Potato and Cauliflower Mash

  • I just tried this recipe last night and I wish I had tried it before.

    http://video.about.com/southernfood/...lower-Mash.htm

    It is effectively half potatoes and half cauliflower with some butter and salt. I used olive oil spread and about half what the chef suggests and it still ended up being very tasty. I liked this better than regular mashed potatoes.

    Next time I'm going to try 3/4 cauliflower to 1/4 potato ratio for even lower calories.
  • I found a recipe for a cauliflower mash a while back myself. I HATE cauliflower, bet we kept getting it in our food co-op basket...

    It is all just cooked cauliflower (no taters), with a tiny tiny bit of butter, a dribble of buttermilk and some salt and pepper.

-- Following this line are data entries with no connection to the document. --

Relaxed crystal structures

Mn2B2H (I41/amd), relaxed in r2SCAN:
{"group": "I4_1/amd", "origin": 2, "cell": {"a": 3.007, "c": 15.922}, "sites": [["Mn", "8e", 0, 0.25, 0.1791], ["B", "8e", 0, 0.25, 0.0303], ["H", "4a", 0, 0.75, 0.125]]}

LaMnB4 (Cmmm), relaxed in r2SCAN:
{"group": "Cmmm", "cell": {"a": 7.673, "b": 9.6, "c": 3.597}, "sites": [["La", "4i", 0, 0.1932, 0], ["Mn", "4g", 0.3328, 0, 0], ["B", "4h", 0.1498, 0, 0.5], ["B", "4j", 0, 0.4099, 0.5], ["B", "8q", 0.2176, 0.3459, 0.5]]}

SmMnB4 (Cmmm), relaxed in r2SCAN:
{"group": "Cmmm", "cell": {"a": 7.415, "b": 9.46, "c": 3.486}, "sites": [["Sm", "4i", 0, 0.1976, 0], ["Mn", "4g", 0.3283, 0, 0], ["B", "4h", 0.1303, 0, 0.5], ["B", "4j", 0, 0.4095, 0.5], ["B", "8q", 0.2218, 0.3449, 0.5]]}

NdMnB4 (Pbam), relaxed in r2SCAN:
{"group": "Pbam", "cell": {"a": 6.058, "b": 11.754, "c": 3.536}, "sites": [["Nd", "4g", 0.1253, 0.1513, 0], ["Mn", "4g", 0.1314, 0.4147, 0], ["B", "4h", 0.2802, 0.3168, 0.5], ["B", "4h", 0.3589, 0.4669, 0.5], ["B", "4h", 0.3891, 0.0455, 0.5], ["B", "4h", 0.4778, 0.188, 0.5]]}

NaMnB4 (Pbam), relaxed in r2SCAN:
{"group": "Pbam", "cell": {"a": 5.899, "b": 11.426, "c": 3.311}, "sites": [["Na", "4g", 0.1253, 0.1521, 0], ["Mn", "4g", 0.1314, 0.4142, 0], ["B", "4h", 0.2868, 0.3151, 0.5], ["B", "4h", 0.3659, 0.4678, 0.5], ["B", "4h", 0.384, 0.0484, 0.5], ["B", "4h", 0.4773, 0.1934, 0.5]]}

CaMnB4 (Pbam), relaxed in r2SCAN:
{"group": "Pbam", "cell": {"a": 5.965, "b": 11.544, "c": 3.368}, "sites": [["Ca", "4g", 0.1242, 0.1515, 0], ["Mn", "4g", 0.1291, 0.4149, 0], ["B", "4h", 0.2806, 0.3164, 0.5], ["B", "4h", 0.3611, 0.4682, 0.5], ["B", "4h", 0.3872, 0.0463, 0.5], ["B", "4h", 0.4743, 0.19, 0.5]]}

CaMnB4 (Cmmm), relaxed in r2SCAN:
{"group": "Cmmm", "cell": {"a": 7.324, "b": 9.409, "c": 3.365}, "sites": [["Ca", "4i", 0, 0.1971, 0], ["Mn", "4g", 0.3295, 0, 0], ["B", "4h", 0.1305, 0, 0.5], ["B", "4j", 0, 0.4091, 0.5], ["B", "8q", 0.2213, 0.3439, 0.5]]}

CaMnB4 (P4/mmm), relaxed in r2SCAN:
{"group": "P4/mmm", "cell": {"a": 4.273, "c": 3.536}, "sites": [["Ca", "1c", 0.5, 0.5, 0], ["Mn", "1a", 0, 0, 0], ["B", "4m", 0.2982, 0, 0.5]]}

    Now I much prefer it to mashed potatoes and sometimes forget it is even a veg!

    Barb
  • This is the recipe I tried from one of my cookbooks:
    http://www.livingwithout.com/recipes...vy-2392-1.html

    2 russet potatoes, cut into 1-inch pieces
    ½ head cauliflower, cut into florets
    1 tablespoon olive oil
    2-4 tablespoons gluten-free vegetable broth
    ½ teaspoon salt
    Several pinches freshly ground black pepper

    1. Place the potatoes in a 4-quart pot in enough cold water to submerge them, making sure there are about 4 inches of extra water on top for when you add the cauliflower. Bring the potatoes to a boil. Once boiling, add the cauliflower and lower the heat to a simmer. Let simmer for about 15 minutes, until the potatoes and cauliflower are tender.

    2. Drain them in a colander, return them to the pot, and use a potato masher to mash them a bit. Add the olive oil, 2 tablespoons broth and the salt and pepper and mash a bit more. Use a fork to make sure all the seasonings are mixed well. If needed, add another 2 tablespoons of broth. Taste for salt.